The other day, while waiting on the phone before a live radio interview about my latest book, I prayed from my computer screen the Psalm that I had assigned myself as part of a memorization project a friend and I had embarked on. Our goal was not to memorize all the Psalms—that would be too hard—but just to acquaint ourselves with the gist of each one and memorize a favorite verse. Mine, from Psalm 2, was verse 7, in which the unspecified psalmist says, “I will proclaim the Lord’s decree: He said to me, ‘You are my son; today I have become your father’” (Psalm 2:7 NIV).
Interviews stress me. There’s no predicting what the host will ask. Sometimes they haven’t read the book, so I spend the whole interview trying to untangle what it’s really about from what the host thinks it’s about based on the title or cover material. Other times, they’ve read the book but have specific questions about parts of the book I’ve forgotten. Add to that the time constraints! A typical radio interview lasts only ten or fifteen minutes, including breaks for commercials and station identification. Invariably there’s a final question that begins, “In the thirty seconds before we break, can you explain …”

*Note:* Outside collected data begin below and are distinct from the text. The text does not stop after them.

Calculated properties

DFT-PBEsol predicts that MnAlGe (I4mm) has a G_Hill of 122.4 GPa, a Hill-averaged Young's modulus of 294.2 GPa, an elastic tensor component C11 of 292.1 GPa, an elastic tensor component C12 of 103.0 GPa, an elastic tensor component C13 of 106.5 GPa and an elastic tensor component C33 of 266.7 GPa.
DFT-r2SCAN gives I substituting for Cl in Rb2NbCl6 (Fm-3m) (1 in 24) a cell length a of 10.16 Å, an average distance from the dopant site to its nearest neighbor of 2.782 Å and a relative variation of the volume per atom of 2.781 %.
SOGGA11 predicts that Fe8Ni2InGa3 (Pm, #6) (remark: doubtful: it includes the strain energy of another functional's geometry) has an alloy formation enthalpy from the R-3m parent compounds Fe4NiGa2 and Fe4NiIn2 of 13.39 meV atom⁻¹.
DFT-HSE06 gives Li2CaBr4 (C2/m, #12) an average volume per atom of 30 Å³ per atom.
r2SCAN+D3(BJ) gives ZnCuAl4O8 (F-43m, #216) (remark: doubtful: it includes the strain energy of another functional's geometry) a ΔHf of -2.8 eV atom⁻¹.
DFT (LDA) gives Va(Si)^{×} (next to 2 C) in Si4C3Ge (Amm2, #38) (32-atom cell) a DOS within ~0.4 eV of EF of 0.135 states/eV per atom.
r2SCAN+SOC predicts that Ti6Pt7Al16 (Fm-3m, #225) has a DOS within ~0.4 eV of EF of 0.286 states/eV per atom.
DFT-HSE06 gives the (010) surface of K2SrCd2O4 (C2/m) (3.7 Å film) a surface energy per unit area of 0.5 J m-2.
DFT-PBEsol gives Ba4HfSnRu2O12 (R-3m, #166) a ΔHf of -2.4 eV atom⁻¹.
DFT-r2SCAN gives a neutral Zr vacancy (next to 12 Zr) in Zr7In (Fm-3m) (32-atom cell) a DOS within ~0.4 eV of EF of 1.259 states/eV per atom.
BLYP predicts that Nb(Ag) in Ag (metallic silver) (Fm-3m, #225) (1 in 27) (remark: doubtful: it includes the strain energy of another functional's geometry) has an energy of substitution of 2.0 eV.
r2SCAN+D3(BJ) gives a 2D sheet of YHBrI (P63mc, #186) (3 layers) a cleavage energy Ecl of 0.2 J m-2.
DFT-HSE06 gives Fe(In) in InGaZnO4 (indium gallium zinc oxide) (R3m, #160) (1 in 4) a calculated largest eigenvalue gap in the neighborhood of the Fermi level of 3.135 eV, a calculated highest occupied to lowest unoccupied eigenvalue gap of 3.135 eV, a net spin magnetic moment per cell of 5 μB and a maximum spin magnetic moment on a single atom of 4.235 μB. Experimentally, undoped InGaZnO4 (R-3m) has a band gap of 3.5 eV (single crystal).
DFT-r2SCAN gives Au(Mg) (site 4 of 5) in ordered Mg3In0.75Ga0.25 (P4/mmm, #123) (1 in 48) a DOS within ~0.4 eV of EF of 0.350 states/eV per atom.
DFT-HSE06 predicts that MgTiAu4 (P4/mmm, #123) (remark: doubtful: it includes the strain energy of another functional's geometry) has a ΔHf of -0.4 eV atom⁻¹.
GAM predicts that the (100) surface of CoSn2 (I4/mcm) (9.4 Å film) (remark: doubtful: it includes the strain energy of another functional's geometry) has a surface energy per unit area of 1.2 J m-2.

The worst part of radio interviews is that I’m very picky about how I say what I say—which is why I’m a writer and not a speaker. As a writer, you can revise your thoughts, or delete them entirely. In an interview, you’re committed to whatever crazy business emerges from your mouth in the moment.
Or maybe an even worse part of radio interviews is my general antipathy to self-promotion. Why can’t I just write, I wail inwardly, and leave that part of the publishing process to someone else?

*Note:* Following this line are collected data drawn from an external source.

Computed values

Crystal	Space group	Theory	Result
RbAgSnTe3	P21/m	r²SCAN+rVV10	Drude plasma energy ħΩ_p 0.55 eV; square root of the mean-square Fermi velocity 2.62 ×10⁵ m/s; resistivity–mean free path product (ρλ) 491 ×10⁻¹⁶ Ω m²; lowest plasma frequency ω_p 0.20 eV; largest intraband plasma frequency 0.82 eV; product of resistivity and electron mean free path along the most favourable axis 228 ×10⁻¹⁶ Ω m²
hexagonal La3Rh2In3Ge	P-62m, hexagonal	r2SCAN meta-GGA	unscreened free-electron (Drude) plasma energy 2.80 eV; minimum principal-axis bare plasma energy ħω_p,min 2.63 eV; lowest plasmon energy 12.15 eV; total solar absorptance of an opaque surface 44 %; T_lum (film thickness 10 nm) 20 %; width of the energy range where the principal components of Re ε differ in sign 0.00 eV
triclinic Sc13Ga2	P-1, triclinic	r2SCAN meta-GGA	scandium 3d occupation number per atom 1.8; scandium 3d band centre (filled states only, Fermi level at zero) -0.89 eV; gallium 4s occupation number per atom 1.3; gallium 4s band centre (filled states only, Fermi level at zero) -6.45 eV; gallium 4p occupation number per atom 2.9; gallium 4p band centre (filled states only, Fermi level at zero) -1.99 eV
monoclinic PbCd2MnO6	P21/c, monoclinic	r²SCAN+U	average atomic basin volume of lead from Bader analysis 13.3 Å3; average atomic basin volume of cadmium from Bader analysis 13.7 Å3; average atomic basin volume of manganese from Bader analysis 6.8 Å3; average atomic basin volume of oxygen from Bader analysis 11.7 Å3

To calm myself, I imagined the Father actually speaking the words of the Psalm to me: “You’re my daughter; today I have become your father.”
What a thrilling thought! The God of all creation as my actual parent.
When I got to God’s invitation in the very next line, though, I faltered: “Ask me, and I will make the nations your inheritance, the ends of the earth your possession.”
Whoa, I thought. The Bible notes must be right. The unidentified “I” of the passage must be David or some Davidic king or even Jesus himself. Anyone but me.
“But you write books,” I sensed or imagined the Father saying. “Just ask. I’ll give you nations of readers.”
Asking for that was too awful to imagine—however much I might want it. I couldn’t pray the words, not even in the secrecy of my mind.
Just then, the radio host’s voice intervened. Ten minutes later, I hung up.
I was still thinking, That went okay. I didn’t embarrass myself that badly, when the host called back to thank me personally.
“I’m sure people everywhere have said this,” she said, “but your books really minister to me.”
People everywhere. Answers to my prayers rarely come so immediately or unambiguously. Or maybe they do, but I return so quickly to not expecting God to respond that I don’t notice when he does. Or maybe I don’t really dare to pray with abandon—and thereby reveal to my own Father what’s really in my heart.